Review Many years ago, a family friend who at the time flew for the United States Air Force gave me a personal tour around a Fairchild A10 Thunderbolt and said: “Y’know, Al, she ain’t a plane she’s more a gun with wings.”
Something similar could be said about the Scenic Bose Edition which isn’t so much a car as a stereo system with a tyre at each corner.
Bose-black suits the design
In every way, the new Bose Edition is the pinnacle of Scenic evolution. Not only does it come with the sort of stereo you simply don’t find in cars of this class but it also has an integrated TomTom navigation pack, the latest turbo-diesel stop/start drive train and a styling pack that comes close to making it look like a car you would actually want to buy rather than have to because of untamed fecundity.

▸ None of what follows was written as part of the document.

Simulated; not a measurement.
{"formula": "Ho2ZnS4", "space_group": "Pnma", "property": "refractive index and optical absorption", "method": {"name": "r²SCAN by independent particles, moved to HSE06's gap, without excitons, local fields, phonons or spin–orbit coupling", "program": "our DFT code"}, "notes": ["The 4f electrons of Ho are held in the core, so every transition from or to them is missing, and the real crystal can absorb light below these onsets.", "The onsets share the error of HSE06's gap. In our tests on six semiconductors with 4f electrons in the core, HSE06's gap was narrower than the measured one, mostly an edge of absorption, by 0.35 eV on average and by up to 0.6.", "The remaining notes are on the crystal's structure and ground state.", "Ho is calculated as trivalent, with its 4f electrons held in the core, so their moment and levels are left out. Its PAW file is pslibrary's, regenerated with an added f projector that was set by agreement with VASP.", "The gap in r²SCAN is usually too narrow, but the 4f levels that are left out, above all Pr's and Tb's, can really lie inside a wide gap, and make the real one narrower still."], "caution": "The crystal's structure or ground state is in some doubt; see the notes after the results.", "structure": {"cell": {"a": 13.429, "b": 7.833, "c": 6.285}, "sites": [["Ho", "4a", 0, 0, 0], ["Ho", "4c", 0.2339, 0.25, 0.4948], ["Zn", "4c", 0.4082, 0.25, 0.9113], ["S", "4c", 0.0696, 0.25, 0.7427], ["S", "4c", 0.4098, 0.25, 0.2741], ["S", "8d", 0.1681, 0.5143, 0.2448]], "relaxed_in": "r²SCAN", "starting_structure": "a calculated one from the Materials Project"}, "values": {"refractive_index_at_long_wavelengths": 2.32, "electronic_permittivity": 5.4, "refractive_index_at_589_nm": 2.44, "refractive_index_at_589_nm_by_polarisation": {"along a": 2.43, "along b": 2.45, "along c": 2.43}, "birefringence_at_long_wavelengths": 0.013, "birefringence_at_589_nm": 0.017, "abbe_number": 16, "onset_of_direct_absorption_at_1_per_μm_eV": 3.79, "onset_above_band_gap_eV": 0.45, "onset_of_direct_absorption_at_10_per_μm_eV": 4.2, "direct_absorption_at_589_nm_per_μm": 0, "efficiency_of_an_ideal_solar_cell_0.5_μm_thick_by_direct_absorption_percent": 0.7}, "ground_state": {"method": "r²SCAN", "program": "our DFT code", "energy_above_hull_meV_per_atom": 16, "magnetic_order_without_4f_moments": "none"}, "notes_on_the_results": {"notes": ["Every transition is moved up by 0.59 eV, which makes the least direct gap 3.33 eV, as in HSE06. That is also its band gap.", "The transition across r²SCAN's least direct gap, at Γ, is weak: its Kane energy 2|p|²/m is 0.19 eV, as a mean over polarisations (0.56 along a, 0.00 along b and 0.00 along c). The first transition at that point whose mean Kane energy is 1 eV or more lies 0.90 eV higher.", "Direct absorption that is under 1 per μm, but can still matter in a thick piece, begins at the least direct gap of 3.33 eV.", "The polarisations' onsets lie close together: their spread, from where one reaches 1 per μm to where all do, is 0.05 eV.", "Up to 10 eV, the mean ε₂, smoothed, has peaks of 8.4 at 5.1 eV and 7.7 at 7.6 eV.", "The remaining notes are on the crystal's structure and ground state.", "Learned potentials relaxed some other structures of this formula and put them higher, and DFT didn't calculate them, so one may still be lower."], "on_the_method": {"known_error": "We have no test with 4f electrons held in the core, and in our tests on 54 other crystals with direct gaps over 1.2 eV, it missed the refractive index measured below the gap by 3% on average."}}, "run_times": {"this_property": ["Our DFT code, HSE06 single point with band energies (28 atoms, 18 k-points, bands at 6 k-points): 6.6 min on 32 vCPUs (AMD EPYC).", "Our DFT code, r²SCAN single point with independent-particle optics (28 atoms, 36 k-points, 162 empty bands): 9.7 min on 16 vCPUs (AMD EPYC).", "Our DFT code, r²SCAN single point with independent-particle optics (28 atoms, 36 k-points, 1 k-point for the optics, 95 empty bands): 66 s on 4 vCPUs (AMD EPYC).", "Together these used 6.2 vCPU-hours."]}}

Since the Bose hi-fi is the main reason the Scenic is sat in Reg Hardware’s secret underground car park, let’s start with that. The system consists of nine speakers, a sub-woofer and a digital amplifier. If you are wondering where all that kit goes the schematic below shows where everything is stashed.
Looks OK from the back
Apparently, the system is 30 per cent smaller, 40 per cent lighter and uses 50 per cent less energy than “comparable” systems, though Bose could have made 20 per cent of those statistics up. Renault isn’t saying what the system’s power output is but, whatever the number, it’s seriously loud.
And the impressive volume is matched by the audio quality. Everything sounds rock solid, extremely detailed and immensely composed. After many hours of listening, I can honestly say it’s just about the best sounding stereo system I’ve encountered in anything on wheels with a price tag the sensible side of £50,000.
All that Bose audio gadgetry also makes the Scenic Bose one hell of a speakerphone when you have your handset connected to it over Bluetooth.